The new iPhone is reportedly a GSM/WCDMA model that operates on the 900MHz, 1700MHz and 1900MHz bands. It also includes Bluetooth, but no Wi-Fi. It was approved on May 7, according to a China's State Radio Regulatory Commission filing discovered by Engadget. The phone has been approved for use in China for the next five years.

This week, reports surfaced that suggested a deal had been reached between Apple and China Unicom, but officials close to the matter quickly intervened to say the deal was not final.

News on the phone from China, as translated by iPhoneinChina.com, suggests the new model could fall under the Unicom WCDMA standard.

China Unicom runs a GSM/UMTS 3G mobile network using the same signaling technology at AT&T in the U.S. and most other carriers worldwide.
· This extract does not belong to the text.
Relaxed structures: TaNbSi3C5

In TaNbSi3C5, one Ta atom in 4 was replaced by Sb, Hf or W. All runs used one cell of 40 atoms, in which the atoms and the lattice relaxed.

TaNbSi3C5 (P3m1), relaxed in r2SCAN+SOC:
{"group": "P3m1", "cell": {"a": 3.185, "c": 13.565}, "sites": [["C", "1a", 0, 0, 0.5633], ["C", "1a", 0, 0, 0.9637], ["C", "1b", "1/3", "2/3", 0.1481], ["C", "1b", "1/3", "2/3", 0.743], ["C", "1c", "2/3", "1/3", 0.3317], ["Nb", "1a", 0, 0, 0.3987], ["Si", "1b", "1/3", "2/3", 0.0069], ["Si", "1b", "1/3", "2/3", 0.5974], ["Si", "1c", "2/3", "1/3", 0.1919], ["Ta", "1a", 0, 0, 0.8054]]}

TaNbSi3C5 (P3m1), relaxed in HSE06:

Existing iPhone models are already compatible with China Unicom's network, though WCDMA is a third-generation GSM technology.
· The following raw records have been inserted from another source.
Ga 7.534 6.526 9.086
Ga 11.316 6.531 9.062
Ga 15.098 6.531 9.052
Ga 18.858 6.557 9.061
Ga -1.893 9.809 9.06
Ga 1.889 9.81 9.077
Ga 5.656 9.811 9.067
Ga 9.432 9.806 9.062
Ga -3.779 13.077 9.055
Ga 0.003 13.083 9.064
Ga 3.782 13.084 9.07
Ga 7.55 13.07 9.076
Ga 11.323 13.072 9.083
Ga -5.663 16.346 9.105
Ga -9.426 16.359 9.124
Ga -1.888 16.353 9.074
Ga 1.893 16.355 9.072
Ga 5.669 16.353 9.103
Ga 9.432 16.394 9.142
Ga -3.776 19.616 9.106
Ga -0.001 19.615 9.071
Ga 11.307 19.576 9.093
Ga 1.815 3.241 9.238
Ga -1.863 3.27 9.173
Ga 5.638 3.257 9.16
Ga -7.611 19.576 9.205
Ga 7.593 19.59 9.156
Ga 15.088 0.001 11.537
Ga 9.426 3.264 11.544
Ga 13.212 3.267 11.525
Ga 7.54 6.531 11.542
Ga 11.318 6.533 11.517
Ga 15.093 6.535 11.508
Ga 18.829 6.613 11.509
Ga -5.667 9.813 11.488
Ga -1.897 9.823 11.518
Ga 1.892 9.826 11.534
Ga 5.663 9.826 11.522
Ga 9.435 9.806 11.518
Ga 13.206 9.802 11.503
Ga 15.135 13.007 11.498
Ga -3.773 13.071 11.513
Ga 0.005 13.086 11.519
Ga 3.782 13.087 11.527
Ga 7.543 13.065 11.528
Ga 11.323 13.068 11.536
Ga -1.877 16.349 11.531
Ga 1.894 16.354 11.53
Ga 0.01 19.613 11.527
Ga 5.638 3.258 11.615
Ga 16.986 3.273 11.554
Ga -1.902 3.374 11.639
Ga -0.005 6.578 11.58
Ga 3.79 6.592 11.559
Ga -9.373 16.271 11.585
Ga -5.642 16.33 11.561
Ga 5.668 16.352 11.559
Ga 9.417 16.41 11.611
Ga -3.734 19.61 11.557
Ga 7.597 19.568 11.625
Ga 1.811 3.313 11.704
Ga -7.555 19.548 11.668
Bi 0.363 0.243 11.84
Se 15.1 8.72 12.644
Se 7.563 2.171 12.722
Se 11.326 2.177 12.677
Se 15.085 2.185 12.692
Se 18.86 2.191 12.709
Se 5.663 5.467 12.723
Se 9.439 5.45 12.685
Se 13.206 5.452 12.668
Se 16.972 5.473 12.678
Se -1.976 5.597 12.698
Se 1.927 5.579 12.74
Se 7.548 8.722 12.673
Se 11.324 8.711 12.664
Se -3.803 8.77 12.674
Se -0.008 8.774 12.695
Se 3.79 8.771 12.7
Se -5.643 11.954 12.668
Se -1.883 11.999 12.666
Se 1.89 12.006 12.677
Se 5.659 11.987 12.685
Se 9.435 11.97 12.681
Se 13.223 11.964 12.665
Se -7.485 15.127 12.679
Se -3.745 15.234 12.685
Se 7.533 15.21 12.689
Se 11.329 15.232 12.687
Se 0.009 15.258 12.677
Se 3.767 15.256 12.689
Se -5.557 18.5 12.727
Se -1.847 18.52 12.699
Se 1.879 18.528 12.689
Se 5.613 18.535 12.697
Se 3.755 2.164 12.77
Se -9.05 18.174 13.032
Se 9.216 18.391 12.967
Se -0.1 2.769 13.122

A slab (BiGa71Se72, charge -1, net moment 1 μB), relaxed in HSE06:
144
Lattice="22.6561 0 0 -11.328 19.6207 0 0 0 21" pbc="T T F"
Se 0.014 2.296 7.732
Se -9.292 18.462 7.652
Se 3.783 2.204 7.876
Se 7.579 2.192 7.856
Se 11.358 2.186 7.899
Se 15.136 2.18 7.942
Se 17.006 5.427 7.943
Se 1.903 5.478 7.896
Se 5.683 5.473 7.861
Se 9.462 5.467 7.887
Se 13.234 5.454 7.918
Se -3.774 8.709 7.916
Se -0.001 8.722 7.902
Se 3.784 8.744 7.88
Se 7.568 8.746 7.902
Se 11.338 8.738 7.917
Se 15.107 8.722 7.928
Se -5.666 11.986 7.911
Se -1.886 11.985 7.905
Se 1.896 11.999 7.913
Se 5.672 12.014 7.916
Se 9.451 12.023 7.942
Se 13.201 12.015 7.938
Se -7.558 15.253 7.918
Se -3.763 15.25 7.885
Se 0.016 15.26 7.908
Se -5.606 18.525 7.856
Se -1.854 18.528 7.871
Se 1.915 18.527 7.909
Se -1.889 5.425 7.958
Se 3.8 15.275 7.954
Se 9.448 18.548 8.003
Se 18.907 2.121 8.081
Se 7.586 15.305 8.058
Se 11.276 15.32 8.066
Se 5.723 18.544 8.078
Ga 0.237 0.078 8.806
Ga 7.588 0.01 9.011
Ga 1.862 3.277 9.032
Ga 5.685 3.287 9.007
Ga 9.457 3.279 9.029
Ga 3.796 6.561 9.029
Ga 7.564 6.554 9.032
Ga 1.892 9.81 9.05
Ga 5.667 9.827 9.048
Ga -5.654 16.35 9.029
Ga -1.881 16.353 9.038
Ga -7.538 19.602 8.952
Ga 0.021 19.619 9.043
Ga 15.102 0.007 9.112
Ga -1.814 3.233 9.131
Ga 13.241 3.271 9.071
Ga 17.008 3.262 9.141
Ga -3.771 6.534 9.091
Ga 0.008 6.542 9.066
Ga 15.121 6.537 9.08
Ga 11.343 6.552 9.057
Ga -5.655 9.809 9.07
Ga -1.886 9.805 9.061
Ga 9.45 9.836 9.071
Ga 13.22 9.828 9.077
Ga -7.549 13.085 9.076
Ga -3.774 13.079 9.052
Ga 0.001 13.079 9.057
Ga 3.783 13.087 9.081
Ga 7.553 13.088 9.111
Ga 11.326 13.105 9.132
Ga -9.429 16.431 9.068
Ga 1.898 16.355 9.079
Ga 5.667 16.345 9.181
Ga 9.443 16.453 9.308
Ga 7.631 19.586 9.308
Ga 3.803 0.01 11.416
Bi 11.117 19.233 11.426
Ga 7.574 0.012 11.464
Ga 1.826 3.252 11.503
Ga 5.679 3.287 11.458
Ga 9.446 3.279 11.485
Ga 13.228 3.274 11.528
Ga -3.772 6.54 11.543
Ga 0.01 6.536 11.52
Ga 7.558 6.546 11.488
Ga 11.337 6.548 11.512
Ga 15.118 6.538 11.537
Ga 3.785 6.55 11.48
Ga -5.656 9.812 11.526
Ga -1.889 9.805 11.518
Ga 1.884 9.799 11.507
Ga 5.648 9.797 11.503
Ga 9.446 9.824 11.528
Ga 13.22 9.825 11.534
Ga -7.548 13.081 11.529
Ga -3.78 13.081 11.509
Ga -0.012 13.074 11.512
Ga 3.759 13.065 11.539
Ga 1.864 16.347 11.536
Ga -9.43 16.41 11.533
Ga -5.659 16.354 11.484
Ga -1.898 16.354 11.494
Ga -0.02 19.618 11.498
Ga -1.791 3.229 11.607
Ga 17.009 3.254 11.592
Ga 7.508 13.032 11.559
Ga 11.32 13.106 11.584
Ga 5.623 16.319 11.634
Ga 3.696 19.618 11.556
Ga 9.336 16.43 11.796
Ga 7.539 19.506 11.805
Se 3.796 2.185 12.57
Se 7.557 2.189 12.623
Se 11.319 2.183 12.648
Se 1.925 5.465 12.628
Se 5.675 5.454 12.631
Se 9.443 5.454 12.646
Se -3.778 15.266 12.649
Se -1.903 18.535 12.645
Se -5.636 18.552 12.596
Se 15.082 2.183 12.715
Se 18.904 2.193 12.739
Se -1.883 5.47 12.676
Se 13.213 5.457 12.675
Se 16.994 5.461 12.709
Se -3.774 8.73 12.683
Se 0.001 8.722 12.667
Se 3.772 8.71 12.656
Se 7.55 8.716 12.651
Se 11.332 8.72 12.674
Se 15.109 8.726 12.677
Se 5.621 11.933 12.696
Se -5.656 11.991 12.675
Se -1.897 11.988 12.664
Se 1.863 11.972 12.668
Se 9.432 11.979 12.711
Se 13.227 11.994 12.701
Se 3.704 15.223 12.723
Se -7.525 15.26 12.655
Se -0.032 15.252 12.663
Se 11.36 15.29 12.719
Se -9.253 18.544 12.744
Se 1.81 18.523 12.696
Se 7.449 15.124 12.774
Se 5.488 18.514 12.757
Se 0.067 2.329 12.859
Se 8.879 18.232 13.348

A slab (BiGa71Se72, charge -2), relaxed in HSE06:
144
Lattice="22.6561 0 0 -11.328 19.6207 0 0 0 21" pbc="T T F"
Se -9.225 18.438 7.569
Se 0.026 2.288 7.784
Se 7.576 2.191 7.908
Se 5.68 5.469 7.907
Se 9.464 5.461 7.933
Se 3.774 8.734 7.921
Se 7.564 8.739 7.937
Se 5.66 12.002 7.947
Se -7.549 15.243 7.934
Se -3.761 15.248 7.925
Se -5.6 18.526 7.9
Se -1.855 18.529 7.922
Se 3.764 2.215 7.961
Se 11.362 2.182 7.954
Se 15.151 2.175 8.007
Se 13.242 5.446 7.968
Se 17.017 5.414 8.005
Se 1.897 5.454 7.995
Se -3.767 8.695 7.969
Se -0.005 8.706 7.962
Se 11.34 8.73 7.951
Se 15.115 8.711 7.972
Se -5.663 11.977 7.951
Se -1.888 11.977 7.953
Se 1.888 11.991 7.957
Se 9.446 12.018 7.967
Se 13.207 12.008 7.965
Se 0.011 15.258 7.953
Se 3.789 15.273 7.995
Se 7.553 15.283 8.046
Se 1.914 18.527 7.962
Se 9.409 18.533 8.001
Se -1.877 5.387 8.069
Se 11.274 15.322 8.078
Se 5.723 18.545 8.141
Se 18.935 2.119 8.181
Ga 0.282 0.001 8.75
Ga -7.558 19.586 8.983
Ga 7.581 0.007 9.064
Ga 5.68 3.285 9.065
Ga 9.455 3.274 9.078
Ga 13.251 3.263 9.125
Ga 7.56 6.55 9.073
Ga 11.346 6.548 9.098
Ga 15.133 6.528 9.131
Ga 3.796 6.557 9.086
Ga -5.647 9.804 9.114
Ga -1.885 9.797 9.116
Ga 1.887 9.802 9.099
Ga 5.658 9.82 9.083
Ga 9.448 9.836 9.099
Ga 13.224 9.827 9.109
Ga -7.549 13.093 9.109
Ga -3.778 13.078 9.094
Ga -0.003 13.077 9.102
Ga 3.779 13.084 9.118
Ga 7.542 13.095 9.133
Ga 11.326 13.112 9.146
Ga -5.664 16.344 9.065
Ga -1.886 16.35 9.084
Ga 1.894 16.351 9.125
Ga -9.44 16.467 9.069
Ga 0.02 19.612 9.096
Ga 1.83 3.248 9.159
Ga 17.027 3.252 9.217
Ga -3.762 6.522 9.161
Ga 0.008 6.533 9.156
Ga 5.675 16.333 9.219
Ga 3.779 19.618 9.172
Ga -1.765 3.177 9.266
Ga 9.43 16.444 9.325
Ga 7.656 19.571 9.384
Bi 11.04 19.102 11.268
Ga 3.735 0.005 11.454
Ga 7.546 0.01 11.515
Ga 5.668 3.29 11.514
Ga 9.442 3.273 11.534
Ga 7.555 6.546 11.529
Ga 3.787 6.567 11.533
Ga 5.646 9.805 11.537
Ga -5.695 16.35 11.521
Ga -1.911 16.353 11.54
Ga -9.525 16.518 11.522
Ga 1.761 3.234 11.648
Ga 13.237 3.266 11.582
Ga -3.763 6.546 11.61
Ga 0.007 6.536 11.609
Ga 11.339 6.547 11.553
Ga 15.128 6.532 11.588
Ga -5.657 9.824 11.57
Ga -1.891 9.808 11.574
Ga 1.881 9.802 11.558
Ga 9.445 9.829 11.555
Ga 13.223 9.828 11.565
Ga -7.56 13.117 11.564
Ga -3.79 13.089 11.552
Ga -0.017 13.078 11.557
Ga 3.761 13.068 11.576
Ga 7.506 13.058 11.583
Ga 11.32 13.109 11.598
Ga 1.864 16.345 11.583
Ga -0.025 19.612 11.552
Ga 3.709 19.606 11.616
Ga 17.034 3.243 11.667
Ga 5.648 16.308 11.676
Ga -1.705 3.169 11.754
Ga 9.398 16.48 11.801
Ga 7.595 19.493 11.887
Se 3.8 2.179 12.616
Se -5.675 18.552 12.623
Se 7.555 2.189 12.673
Se 11.318 2.18 12.696
Se -1.896 5.486 12.743
Se 1.95 5.498 12.693
Se 5.68 5.462 12.682
Se 9.444 5.455 12.685
Se 13.214 5.457 12.72
Se -3.783 8.747 12.738
Se 0 8.741 12.73
Se 3.781 8.729 12.705
Se 7.552 8.721 12.682
Se 11.331 8.723 12.704
Se 15.107 8.728 12.715
Se 5.626 11.938 12.723
Se -5.671 12.005 12.71
Se -1.905 11.999 12.708
Se 1.862 11.98 12.708
Se 9.431 11.982 12.725
Se 13.223 11.994 12.723
Se -7.568 15.289 12.668
Se -3.795 15.272 12.686
Se -0.04 15.255 12.707
Se 11.364 15.279 12.731
Se -1.919 18.534 12.691
Se 1.806 18.518 12.747
Se 15.086 2.177 12.773
Se 18.916 2.178 12.817
Se 16.995 5.461 12.771
Se 7.462 15.124 12.811
Se 3.706 15.222 12.758
Se 5.499 18.499 12.802
Se -9.361 18.612 12.765
Se 0.087 2.478 13.147
Se 8.892 18.2 13.431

Pictures of the new Chinese iPhone show a 16GB model that operates on the 3G spectrum. The Hong Kong model includes English text on the back, and says the model is WCDMA .
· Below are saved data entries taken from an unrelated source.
Relaxed structures from a DFT study of the reaction OH* + aniline → NHPh* + H2O (surface group's replacement) on hydroxylated anatase TiO2(001), with 4.7 terminal OH per nm²

They can include metastable forms and reference structures, such as a clean host or a free molecule. Learned potentials proposed many of the starting structures, and made any amorphous part.

A slab (C6H19NO78Ti36), relaxed in r2SCAN+rVV10 with the first 63 atoms held:
140
Lattice="11.3252 0 0 0 11.3252 0 0 0 30" pbc="T T F"
H 8.209 0.358 6
H 1.219 0.565 6.51
H 5.074 3.08 6.616
O 7.602 0.597 6.709
H 11.316 2.146 6.725
O 0.296 0.587 6.818
O 3.492 0.589 6.821
H 3.692 1.567 6.768
H 7.426 2.144 6.76
O 11.254 3.138 6.787
O 4.137 3.077 6.883
O 7.269 3.125 6.881
O 0.017 5.879 7.621
O 3.733 5.895 7.627
O 7.56 5.909 7.598
O 11.28 9.149 7.622
O 3.805 9.166 7.598
O 7.571 9.197 7.658
Ti 11.31 4.165 8.206
Ti 3.755 10.856 8.22
Ti 7.536 10.867 8.233
Ti 3.772 4.221 8.28
Ti 7.527 4.213 8.252
Ti 11.322 10.812 8.269
Ti -0.001 7.499 8.414
Ti 3.772 7.538 8.405
Ti 7.549 7.511 8.417
O 5.666 11.151 8.643
O 1.909 3.917 8.657
O 9.411 4.004 8.693
O 9.453 11.131 8.65
O 5.644 4.198 8.778
O 5.663 7.532 8.775
O 9.434 7.519 8.785
O 1.884 7.566 8.78
O 1.871 10.9 8.752
O 3.765 3.738 10.233
O 7.541 3.722 10.218
O 11.323 3.737 10.187
O 7.551 11.246 10.197
O 11.315 11.25 10.237
O 3.781 11.277 10.204
O 3.774 7.502 10.328
O 7.546 7.479 10.333
O 11.324 7.494 10.337
Ti 1.874 3.714 10.639
Ti 9.431 3.734 10.633
Ti 5.655 11.305 10.639
Ti 9.438 11.298 10.65
Ti 5.659 3.75 10.664
Ti 1.887 7.501 10.727
Ti 5.658 7.518 10.728
Ti 9.437 7.509 10.728
Ti 1.89 11.271 10.658
O 1.876 1.839 11.058
O 5.665 1.846 11.059
O 9.434 1.844 11.06
O 1.883 5.615 11.093
O 5.657 5.631 11.125
O 9.435 5.617 11.103
O 1.894 9.389 11.119
O 5.66 9.404 11.093
O 9.427 9.398 11.096
O 5.642 11.284 12.599
O 9.44 11.299 12.636
O 1.881 3.724 12.671
O 5.664 3.728 12.692
O 9.423 3.73 12.679
O 1.873 7.508 12.683
O 5.666 7.518 12.7
O 9.425 7.513 12.687
O 1.886 11.293 12.653
Ti 1.876 9.41 13.041
Ti 5.651 9.409 13.029
Ti 9.435 9.418 13.029
Ti 1.883 1.85 13.112
Ti 5.651 1.824 13.074
Ti 9.437 1.865 13.101
Ti 1.874 5.598 13.096
Ti 5.665 5.585 13.121
Ti 9.43 5.6 13.12
O 3.765 9.423 13.432
O 7.543 9.443 13.421
O 11.316 9.428 13.435
O 7.549 1.826 13.504
O 3.776 1.856 13.523
O 3.778 5.649 13.535
O 11.316 5.612 13.522
O 11.319 1.843 13.551
O 7.536 5.631 13.579
O 5.67 1.369 14.956
O 1.883 5.89 15.03
O 1.877 9.392 14.993
O 5.655 9.443 14.979
O 9.428 9.387 14.979
O 1.908 1.642 15.063
O 9.402 1.678 15.077
O 5.635 5.722 15.136
O 9.446 5.847 15.077
Ti 7.542 9.406 15.334
Ti 3.764 9.409 15.35
Ti 11.312 9.422 15.36
Ti 0.001 1.445 15.534
Ti 3.793 1.385 15.496
Ti 7.54 1.379 15.46
Ti 0.008 6.081 15.504
Ti 3.777 6.058 15.493
Ti 7.551 6.04 15.559
O 3.796 7.737 16.101
O 7.501 7.748 16.1
O 11.316 7.755 16.109
O 7.591 11.037 16.145
O 11.309 11.068 16.12
O 3.738 11.027 16.165
O 7.147 2.553 16.823
O 4.115 2.484 16.858
O 0.02 2.471 16.961
H 6.192 2.556 17.036
H 0.084 3.469 16.995
H 3.879 3.455 16.953
O 0.139 5.032 16.981
O 3.463 4.956 16.956
H 7.54 4.098 17.06
O 7.65 5.088 17.069
H 2.531 4.943 17.227
H 10.856 5.261 17.792
H 8.323 7.758 18.428
H 8.962 10.152 18.361
H 8.987 5.546 18.709
C 9.318 8.068 18.724
C 9.683 9.408 18.682
N 9.946 5.724 18.997
C 10.967 9.8 19.046
H 11.251 10.843 18.993
C 10.249 7.11 19.112
C 0.204 7.499 19.499
C 0.556 8.84 19.47
H 10.181 5.188 19.822
H 0.931 6.747 19.788
H 1.557 9.136 19.763

A slab (C6H19NO78Ti36), relaxed in r2SCAN+rVV10 with the first 63 atoms held:
140
Lattice="11.3252 0 0 0 11.3252 0 0 0 30" pbc="T T F"
H 8.209 0.358 6
H 1.219 0.565 6.51
H 5.074 3.08 6.616
O 7.602 0.597 6.709
H 11.316 2.146 6.725
O 0.296 0.587 6.818
O 3.492 0.589 6.821
H 3.692 1.567 6.768
H 7.426 2.144 6.76
O 11.254 3.138 6.787
O 4.137 3.077 6.883
O 7.269 3.125 6.881
O 0.017 5.879 7.621
O 3.733 5.895 7.627
O 7.56 5.909 7.598
O 11.28 9.149 7.622
O 3.805 9.166 7.598
O 7.571 9.197 7.658
Ti 11.31 4.165 8.206
Ti 3.755 10.856 8.22
Ti 7.536 10.867 8.233
Ti 3.772 4.221 8.28
Ti 7.527 4.213 8.252
Ti 11.322 10.812 8.269
Ti -0.001 7.499 8.414
Ti 3.772 7.538 8.405
Ti 7.549 7.511 8.417
O 5.666 11.151 8.643
O 1.909 3.917 8.657
O 9.411 4.004 8.693
O 9.453 11.131 8.65
O 5.644 4.198 8.778
O 5.663 7.532 8.775
O 9.434 7.519 8.785
O 1.884 7.566 8.78
O 1.871 10.9 8.752
O 3.765 3.738 10.233
O 7.541 3.722 10.218
O 11.323 3.737 10.187
O 7.551 11.246 10.197
O 11.315 11.25 10.237
O 3.781 11.277 10.204
O 3.774 7.502 10.328
O 7.546 7.479 10.333
O 11.324 7.494 10.337
Ti 1.874 3.714 10.639
Ti 9.431 3.734 10.633
Ti 5.655 11.305 10.639
Ti 9.438 11.298 10.65
Ti 5.659 3.75 10.664
Ti 1.887 7.501 10.727
Ti 5.658 7.518 10.728
Ti 9.437 7.509 10.728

Details of the China Unicom deal leaked this week reportedly set a minimum threshold of CNY 5 billion ($731 million) in iPhone sales, guaranteeing orders of one to two million devices per year. The source said China Unicom could begin selling the iPhone as early as late September. China Unicom is also rumored to pay Apple 3,000 CNY ($439) per unit and price it below that for customers, Unicom promises to sell a minimum 1 million units per year, and the Chinese iPhone will access "Apple's China App Store."

In February, China Unicom was fingered as Apple's most likely partner by British consulting firm Ovum, followed by a leak of iPhone information inadvertently posted by China Unicom's website and an admission by the company that it was in talks with Apple in March. Earlier this month, Analyst Shaw Wu of Kaufman Bros. similarly claimed that China Unicom would be the frontrunner in marketing Apple's phone in the country.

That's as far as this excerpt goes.